:: Goal of the exercise ::
Go through the material below and count the lines containing the word "replaced". Give that number by itself.

:: Data extract ::
Relaxed structures: Cd6S3Te2Se

In Cd6S3Te2Se, every Cd atom was replaced by Mg, Zn or Hg. Each began in the structure of Cd6S3Te2Se, and the atoms and the lattice relaxed within its symmetry.

Hg6S3Te2Se (P31m), held on the lattice of Cd6S3Te2Se, relaxed in PBE:
{"group": "P31m", "cell": {"a": 7.589, "c": 7.18}, "sites": [["Hg", "1a", 0, 0, 0.5083], ["Hg", "2b", "1/3", "2/3", 0.5232], ["Hg", "3c", 0, 0.3191, 0.9787], ["S", "3c", 0, 0.3293, 0.6218], ["Se", "1a", 0, 0, 0.1307], ["Te", "2b", "1/3", "2/3", 0.129]]}
Relaxed structures: SnPtSe4

In SnPtSe4, one Sn atom in 4 was replaced by Al, Zr or In. All runs used one cell of 24 atoms, in which the atoms and the lattice relaxed.

SnPtSe4 (P-3m1), relaxed in optB88-vdW (VASP):
{"group": "P-3m1", "cell": {"a": 3.843, "c": 11.235}, "sites": [["Pt", "1b", 0, 0, 0.5], ["Se", "2d", "1/3", "2/3", 0.1445], ["Se", "2d", "1/3", "2/3", 0.6141], ["Sn", "1a", 0, 0, 0]]}

Al substituting for Sn in SnPtSe4 (P-3m1), 1 in 4, relaxed in PBE+D3(BJ) (GPAW):
{"group": "P-3m1", "cell": {"a": 7.582, "c": 10.5}, "sites": [["Al", "1a", 0, 0, 0], ["Pt", "1b", 0, 0, 0.5], ["Pt", "3f", 0, 0.5, 0.5], ["Se", "2d", "1/3", "2/3", 0.3792], ["Se", "2d", "1/3", "2/3", 0.8469], ["Se", "6i", 0.1593, 0.3186, 0.1455], ["Se", "6i", 0.1665, 0.333, 0.6206], ["Sn", "3e", 0, 0.5, 0]]}

Al substituting for Sn in SnPtSe4 (P-3m1), 1 in 4, relaxed in optB88-vdW (CP2K):
{"group": "P-3m1", "cell": {"a": 7.697, "c": 11.064}, "sites": [["Al", "1a", 0, 0, 0], ["Pt", "1b", 0, 0, 0.5], ["Pt", "3f", 0, 0.5, 0.5], ["Se", "2d", "1/3", "2/3", 0.3828], ["Se", "2d", "1/3", "2/3", 0.8523], ["Se", "6i", 0.1589, 0.3177, 0.1401], ["Se", "6i", 0.1665, 0.3331, 0.6167], ["Sn", "3e", 0, 0.5, 0]]}

Zr substituting for Sn in SnPtSe4 (P-3m1), 1 in 4, relaxed in PBE+D3(BJ) (GPAW):
{"group": "P-3m1", "cell": {"a": 7.609, "c": 10.738}, "sites": [["Pt", "1b", 0, 0, 0.5], ["Pt", "3f", 0, 0.5, 0.5], ["Se", "2d", "1/3", "2/3", 0.3829], ["Se", "2d", "1/3", "2/3", 0.8501], ["Se", "6i", 0.1635, 0.3271, 0.1494], ["Se", "6i", 0.1668, 0.3336, 0.6176], ["Sn", "3e", 0, 0.5, 0], ["Zr", "1a", 0, 0, 0]]}

Zr substituting for Sn in SnPtSe4 (P-3m1), 1 in 4, relaxed in optB88-vdW (CP2K):
{"group": "P-3m1", "cell": {"a": 7.719, "c": 11.391}, "sites": [["Pt", "1b", 0, 0, 0.5], ["Pt", "3f", 0, 0.5, 0.5], ["Se", "2d", "1/3", "2/3", 0.3869], ["Se", "2d", "1/3", "2/3", 0.8564], ["Se", "6i", 0.1629, 0.3258, 0.1433], ["Se", "6i", 0.1667, 0.3335, 0.6132], ["Sn", "3e", 0, 0.5, 0], ["Zr", "1a", 0, 0, 0]]}

In substituting for Sn in SnPtSe4 (P-3m1), 1 in 4, relaxed in PBE+D3(BJ) (GPAW):
{"group": "P-3m1", "cell": {"a": 7.646, "c": 10.479}, "sites": [["In", "1a", 0, 0, 0], ["Pt", "1b", 0, 0, 0.5], ["Pt", "3f", 0, 0.5, 0.5], ["Se", "2d", "1/3", "2/3", 0.3807], ["Se", "2d", "1/3", "2/3", 0.8469], ["Se", "6i", 0.1666, 0.3332, 0.6193], ["Se", "6i", 0.1679, 0.3359, 0.1517], ["Sn", "3e", 0, 0.5, 0]]}

In substituting for Sn in SnPtSe4 (P-3m1), 1 in 4, relaxed in optB88-vdW (VASP):
{"group": "P-3m1", "cell": {"a": 7.723, "c": 10.888}, "sites": [["In", "1a", 0, 0, 0], ["Pt", "1b", 0, 0, 0.5], ["Pt", "3f", 0, 0.5, 0.5], ["Se", "2d", "1/3", "2/3", 0.3834], ["Se", "2d", "1/3", "2/3", 0.8509], ["Se", "6i", 0.1666, 0.3333, 0.6166], ["Se", "6i", 0.1681, 0.3362, 0.1476], ["Sn", "3e", 0, 0.5, 0]]}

:: Response below ::
2